At 16:07 UTC (8:07am PST) our on-call engineer was alerted to a sequence of server errors and failed health checks in our EU (Ireland) region. Initial triage showed greater than 1% of production clusters in the region to be affected, and the incident was escalated to second level responders for assistance.
Of the three nodes running the cluster group, one was indicating as non-responsive, and the other two were failing to re-elect a master node. Our first course of action was to manually initiate a node failover to replace the non-responsive server. A replacement node provisioned itself automatically while we proceeded to investigate the cause of the failure to re-elect a master.
Elasticsearch is designed to be run in a distributed environment. This includes certain algorithms for reaching consensus between multiple nodes. As part of this process, production Elasticsearch clusters are commonly designed with three nodes, so that a quorum can be reached and distributed decisions can still be made with two out of the three nodes online. This allows a distributed system to operate normally during many kinds of planned maintenance or unexpected failures.

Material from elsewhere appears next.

Simulation summary

Within rev-vdW-DF2, the band of the torsion of OH bonded to Hf (one mode per cell) at the reacting site before the step O-H* + HfBr4 → O-HfBr3* + HBr on (-111) facet of monoclinic HfO2 hydroxylated to 2.3 terminal and 2.3 bridging OH sites per nm² (slab model with a cell area of 1.3 nm²) (remark: such values missed their lab check in r2SCAN+rVV10) is found to have a ν̃_harm of 528 1/cm.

In an event like this, a single node failure should not have been enough to cause a cluster outage. However, further investigation uncovered an edge case bug in our configuration generation.
During an earlier routine maintenance, an incorrect number of nodes had been reported, causing the cluster to be configured as a four-node cluster. Quorum for a four-node cluster would then have been three nodes. With only two of the expected minimum of three nodes present, Elasticsearch safeguards kicked in and locked down the cluster.
Once this bug was identified, it was a simple matter to correct the settings and perform a rolling restart of the affected nodes.
The cluster was restored to normal operation as of about 10:29 UTC (8:29am PST), for a total downtime of about 22 minutes. Approximately 7.5% of production clusters in our EU (Ireland) region were affected.
We strive to provide the best possible uptime, and we apologize to those affected by this incident.